The Brussels Launch was addressed by the partners of E-diplomacy Initiative: Ambassador Richard Cachia Caruana, Permanent Representative of Malta to the European Union, Mr. Paul Garnier, Deputy Head of the Swiss Mission to NATO and Ms. Marylin Cade, Representative of AT&T.
Stefano Baldi, First Counsellor at the Italian Representation to the EU, addressed the 60 participants to the session focussing his intervention on 'why' diplomats should be aware of the possibilities that internet offers them nowadays. The internet is changing faster, and every day new applications are released; there is quite a buzz around the so called web2.0, and we have at our hand a lot of possibilities and choices. However, it's not about the tools: it's about the way these tools can improve diplomats' working practices, so that "we don't work harder, we just work smarter!"
Every diplomat, in his daily work, has to perform a set of tasks and activities such as negotiate, communicate, manage information, organise events, travel; each of these entails also managing people and resources.

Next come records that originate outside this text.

At the ML-r²SCAN level, Ag<sub>3</sub>Co<sub>2</sub>Nb<sub>3</sub> (space group P-62m) shows a plasma frequency of 2.78 eV.
According to ML-r²SCAN, Mn<sub>6</sub>ScGe<sub>6</sub> (space group P6/mmm) has a plasma frequency of 2.06 eV.
According to ML-r²SCAN, SrVAuAs2 (space group I-4m2) has a plasma frequency of 1.92 eV.
According to ML-r²SCAN, Pt<sub>3</sub>CdZn<sub>6</sub> (space group C2/m) has a plasma frequency of 5.75 eV.
At the ML-r²SCAN level, Pd<sub>6</sub>Ir<sub>9</sub>Co<sub>5</sub> (space group P3m1) shows a plasma frequency of 4.59 eV.
At the ML-r²SCAN level, Au<sub>3</sub>AgSr<sub>4</sub>Ba<sub>2</sub> (space group I4mm) shows a plasma frequency of 3.10 eV.
According to ML-r²SCAN, AlPtPa (space group Pnma) has a plasma frequency of 1.82 eV.
At the ML-r²SCAN level, Au<sub>4</sub>Ir<sub>3</sub>Hf (space group Cm) shows a plasma frequency of 3.57 eV.
At the ML-r²SCAN level, Rh<sub>6</sub>TaSb (space group I4/mmm) shows a plasma frequency of 3.92 eV.
At the ML-r²SCAN level, Hf4IrCu (space group P4/mmm) shows a plasma frequency of 3.62 eV.
At the ML-r²SCAN level, MnScMg<sub>2</sub>O<sub>6</sub> (space group P2<sub>1</sub>/c) shows a plasma frequency of 1.08 eV.
At the ML-r2SCAN+rVV10 level, MgCe<sub>3</sub>K<sub>3</sub>S<sub>8</sub> (space group R-3m) shows a plasma frequency of 0.27 eV.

Surrogate-model predictions for known or invented materials.

[ML-r²SCAN] Zr2IrN (space group Cmcm): free-carrier plasma energy without interband screening = 4.12 eV
[ML-r2SCAN+rVV10] thallium selenide (Tl3Se) (space group R-3m, No. 166): free-carrier plasma energy without interband screening = 3.51 eV
[ML-r²SCAN] WRe (space group P-1): free-carrier plasma energy without interband screening = 6.15 eV
[ML-r²SCAN] Hf2Co3Pd11Pt2Rh12Au6 (space group Cm, No. 8): free-carrier plasma energy without interband screening = 3.88 eV
[ML-r²SCAN] tin iridium telluride (SnIr3Te5) (space group P2/m, No. 10): free-carrier plasma energy without interband screening = 2.39 eV
[ML-r²SCAN] Chevrel MgMo6S8: free-carrier plasma energy without interband screening = 1.73 eV
[ML-r²SCAN] MgHfNiRh (space group F-43m): free-carrier plasma energy without interband screening = 5.63 eV
[ML-r²SCAN] Y5Ga3 (space group P63/mcm): free-carrier plasma energy without interband screening = 1.74 eV
[ML-r2SCAN+rVV10] As3S2Se2 (space group C2/m, No. 12): free-carrier plasma energy without interband screening = 3.32 eV
[ML-r²SCAN] Nb2Te2O (space group P21/m, No. 11): free-carrier plasma energy without interband screening = 1.99 eV
[ML-r²SCAN] Ca2Mn6Al7ZnSn2 (space group Pmn21, No. 31): free-carrier plasma energy without interband screening = 2.18 eV
[ML-r²SCAN] CoBi3Te6Rh7 (space group R-3m, No. 166): free-carrier plasma energy without interband screening = 2.59 eV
Estimates from a network trained on simulations for materials that may not exist.

When Mg (0001)/Si3Ge (112) [diamond structure (110)] is calculated with ML-r2SCAN+rVV10 (remark: this method failed a lab check), the W_sep is 1.75 J/m².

However, while duties are adding up, the amount of time available to perform them is always the same, and financial resources at disposal are often decreasing. So what can be used to do more in the same amount of time?
While diplomats normally use word processors, email and excel, there are several new, web2.0 tools that can enable to effectively share, work together and collaborate.
For Mr. Baldi, there are 8 core applications that diplomats could effectively adopt in their daily practices. These are: wikis, Skype, Google desktop, social bookmarking, feed readers like Netvibes, Doodle, mind mapping tools, and PDF printer.
While most of these seemed to be pretty new words for the participants of the session, for Diplo's Director Jovan Kurbalija the e-tools "should become the bread and butter for diplomats" as they allow to share experiences and knowledge in a cheap, easy and fast way, thus facilitating collaboration. Most of e-tools are entering the diplomatic world from "the backdoor" (use of word processors for negotiating texts, e-mail exchanges). The E-diplomacy initiative recognises this changing reality and provide space for exchanging ideas how e-tools can be used more effectively.
However, diplomacy is not e-diplomacy yet and this, according to Mr. Baldi, is a matter of organisation and procedures, rather than a technological issue. Indeed, the main challenge to translate traditional diplomatic activities into the digital world is also about changing a deeply rooted working mindset and not only providing diplomats with an adequate preparation on e-tools.